You're looking for a mixed integer programming solver. Although the problem is NP-hard, in practice, state of the art MIP solvers run much faster than brute force search in most non-pathological cases.
Mixed integer programming is a more specialized task than SMT solving, therefore an MIP implementation is likely to be more optimized for the task, even if you might be able to use an SMT solver to solve the same problem. Moreover, SMT solvers are focused on finding some solution to some constraints, whereas MIP solvers are focused on finding the best solution to the constraints according to some linear objective. Finally, an SMT solver is basically a SAT solver combined with a theory solver for reasoning about integers, etc. If the problem can be expressed just as a conjunction of constraints (i.e, it has no interesting propositional structure), then you don’t really need the SAT solver part and can just use a specialized theory solver (optimizer, in this case) directly.
Like the comment above yours says there are algorithms for SSP that are polynomial in the target value of the sum. For values on the order of something someone would buy with a credit card I think they should be practical.
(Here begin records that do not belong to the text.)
Calculated properties

1. In2Se3-oct on GeS: r²SCAN+rVV10 with HSE06 band edges (remark: unreliable, as it has next to no gap) conduction band step from GeS to In$_{2}$Se$_{3}$-oct -2.02 eV
2. Ir(001)–rock salt-type KBr(110) interface: r²SCAN+rVV10 metal–substrate distance 2.26 angstrom
3. trigonal La$_{2}$O$_{2}$S(01$\bar{1}$1) on top of trigonal La$_{2}$O$_{2}$Se(01$\bar{1}$1): r²SCAN+rVV10 with HSE06 band edges valence band step from La$_{2}$O$_{2}$Se to La$_{2}$O$_{2}$S -0.800 eV, conduction band step from La$_{2}$O$_{2}$Se to La$_{2}$O$_{2}$S 0.0214 eV
4. BaTa on amorphous Al2O3: r2SCAN (remark: a learned potential made the glass; this method failed a lab check: effective work function on HfO₂) metal gate effective work function 3.26 eV
5. hexagonal GaS(0001)/rhombohedral KErS$_{2}$(0001) stack: r²SCAN+rVV10 W$_{sep}$ 0.211 J m⁻², minimum distance across the interface d$_{min}$ 3.16 angstrom, interface dipole barrier 1.96 eV
6. Pm-3m Na3OCl(100) on P42/mnm TiO2(100): r²SCAN+rVV10 with HSE06 band edges valence band step from TiO$_{2}$ to Na$_{3}$OCl 0.704 eV, conduction band step from TiO$_{2}$ to Na$_{3}$OCl 0.991 eV
7. interface of GaP$_{0.6875}$Sb$_{0.3125}$ with GaAs (substrate: GaAs(001)): HSE06 with spin–orbit coupling valence band step from GaAs to GaP$_{0.6875}$Sb$_{0.3125}$ 0.169 eV, calculated bandgap of GaAs 1.30 eV
8. FeB-type YPt (Pnma): r2SCAN mean atomic volume 22 Å^3/atom
9. hexagonal Cr$_{2}$AlC(0001) on top of orthorhombic AlGaN$_{2}$(100) [wurtzite (11-20)]: r²SCAN+rVV10 with HSE06 band edges (remark: this method failed a lab check: a barrier's change between two metals on one substrate) barrier height Φ$_{Bn}$ 2.12 eV, barrier height Φ$_{Bp}$ 2.27 eV
10. hexagonal Ti(0001)/hexagonal Si$_{3}$N$_{4}$(10$\bar{1}$0) stack: r²SCAN+rVV10 minimum distance across the interface d$_{min}$ 2.16 angstrom, interface dipole barrier -0.416 eV
11. P63/mmc WS2(0001) on C2/m BaBiO3(20-1): r²SCAN+rVV10 W$_{sep}$ 0.274 J m⁻², minimum distance across the interface d$_{min}$ 3.19 angstrom, interface dipole barrier 0.745 eV
12. hexagonal Zr(0001)/trigonal HfS$_{2}$(0001) stack: r²SCAN+rVV10 (remark: this method failed a lab check: work of separation) W$_{sep}$ 2.02 J m⁻²
13. R-3m TlBiTe2(0001) on P21/m Zn3Mo2O9(001): r²SCAN+rVV10 with HSE06 band edges valence band step from Zn$_{3}$Mo$_{2}$O$_{9}$ to TlBiTe$_{2}$ 2.68 eV, conduction band step from Zn$_{3}$Mo$_{2}$O$_{9}$ to TlBiTe$_{2}$ -1.53 eV
14. Er2Ir6B (Fm-3m): PBEsol formation energy per atom -0.7 eV atom⁻¹
15. Rh(111)–MoS$_{2}$ monolayer interface: r²SCAN+rVV10 with HSE06 band edges (remark: this method failed a lab check: a barrier's change between two contacts, against spectra) barrier height Φ$_{Bn}$ 0.869 eV, barrier height Φ$_{Bp}$ 1.21 eV
16. trigonal La$_{2}$O$_{3}$(0001)/cubic CdTe(100) stack: r²SCAN+rVV10 W$_{sep}$ 0.447 J m⁻², minimum distance across the interface d$_{min}$ 2.27 angstrom, interface dipole barrier -0.889 eV
17. cubic CdF$_{2}$(111) on top of hexagonal MoSe$_{2}$(0001): r²SCAN+rVV10 with HSE06 band edges valence band step from MoSe$_{2}$ to CdF$_{2}$ -3.76 eV, conduction band step from MoSe$_{2}$ to CdF$_{2}$ 0.0619 eV
18. cubic ZnS(111)A/trigonal HfS$_{2}$(0001) stack: r²SCAN+rVV10 minimum distance across the interface d$_{min}$ 2.56 angstrom
19. cubic ZrN(100) on top of rock-salt LiF(100): r²SCAN+rVV10 with HSE06 band edges (remark: this method failed a lab check: a barrier's change between two metals on one substrate) barrier height Φ$_{Bn}$ 4.15 eV, barrier height Φ$_{Bp}$ 7.69 eV
20. hexagonal Co(10$\bar{1}$1)/orthorhombic PtGe(001) stack: r²SCAN+rVV10 W$_{sep}$ 3.08 J m⁻², minimum distance across the interface d$_{min}$ 2.31 angstrom, contact potential V$_{c}$ 0.243 eV
21. PbHg4Zn4Sn3O16 (P2): r2SCAN mean atomic volume 13 Å^3/atom
22. Y/amorphous Al$_{2}$O$_{3}$ interface: r2SCAN (remark: a learned potential made the glass) vacuum WF of the gate electrode with the dielectric removed 3.01 eV
23. ErIrB4 (Pbam): r2SCAN D$_{calc}$ 11.05 g/cm3, formation energy with respect to competing phases -21 meV atom⁻¹, density of states at the Fermi level 0.18 per eV per atom
24. orthorhombic PdSi(101)/cubic ZnS(110) stack, lattice match 2: r²SCAN+rVV10 (remark: this method failed a lab check: work of separation) W$_{sep}$ 0.728 J m⁻²
25. Ti5SnN2 (Cmmm): r2SCAN D$_{calc}$ 5.76 g/cm3, cohesive energy per atom 5.70 eV atom⁻¹, density of states at the Fermi level 0.581 per eV per atom
26. Hf6ZnAl (Fm-3m), partner: MgO(001), face: (0 0 1): r²SCAN+rVV10 r2SCAN+rVV10 work of adhesion to MgO(001) 2.26 J m⁻², r2SCAN+rVV10 wetting ratio with MgO(001) 0.52
27. cubic NaBr(100) on top of orthorhombic TlI(001): r²SCAN+rVV10 with HSE06 band edges valence band step from TlI to NaBr -1.35 eV, conduction band step from TlI to NaBr 1.74 eV
28. monoclinic ZrO$_{2}$(110)/thortveitite-type In$_{2}$Si$_{2}$O$_{7}$(110) stack: r²SCAN+rVV10 W$_{sep}$ 1.58 J m⁻², minimum distance across the interface d$_{min}$ 2.10 angstrom, interface dipole barrier -1.04 eV
29. delafossite PtCoO$_{2}$(01$\bar{1}$2) on top of rhombohedral CuAlO$_{2}$(01$\bar{1}$2): r²SCAN+rVV10 with HSE06 band edges (remark: this method failed a lab check: a barrier's change between two metals on one substrate) barrier height Φ$_{Bn}$ 2.13 eV, barrier height Φ$_{Bp}$ 1.37 eV
30. cubic LiCl(100) on top of monoclinic SrSiO$_{3}$(11$\bar{1}$): r²SCAN+rVV10 with HSE06 band edges valence band step from SrSiO$_{3}$ to LiCl 0.303 eV, conduction band step from SrSiO$_{3}$ to LiCl 1.74 eV
31. cubic KCl(100)/rhombohedral Ca$_{2}$AsI(0001) stack, lattice match 2: r²SCAN+rVV10 W$_{sep}$ 0.115 J m⁻², minimum distance across the interface d$_{min}$ 3.43 angstrom, interface dipole barrier -0.0540 eV
32. interface of In$_{0.6875}$Al$_{0.3125}$P with Zn$_{0.75}$Mg$_{0.25}$S$_{0.25}$Se$_{0.75}$ (substrate: Ge(110)): HSE06 with spin–orbit coupling valence band step from Zn$_{0.75}$Mg$_{0.25}$S$_{0.25}$Se$_{0.75}$ to In$_{0.6875}$Al$_{0.3125}$P 0.798 eV, calculated bandgap of In$_{0.6875}$Al$_{0.3125}$P 2.00 eV, calculated bandgap of Zn$_{0.75}$Mg$_{0.25}$S$_{0.25}$Se$_{0.75}$ 2.71 eV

It's for reconciling customers' items such as point of sale, payroll, and other systems with bank transactions. Each client item has date, description, and amount. Each transaction similarly has date, description and amount. The goal is to match all items with corresponding bank transactions. However, it is more complicated because:
* bank dates and item dates may not be the same. A sale may take a few days to clear the bank.
* amounts may not be the same. A credit card sale may be for 100, but when it clears the bank, the CC provider has deducted fees, so it's 98.
* quantities may not be the same. Ten sales may be deposited as one deposit. In some cases, multiple items may match to multiple transactions.
* there are rules about which matches are best. A sale may match ten transactions, but it can be important to match the right one, typically the closest date.
As others have suggested, I can take shortcuts by ignoring some sets. But it is tricky and slow, especially for large sets.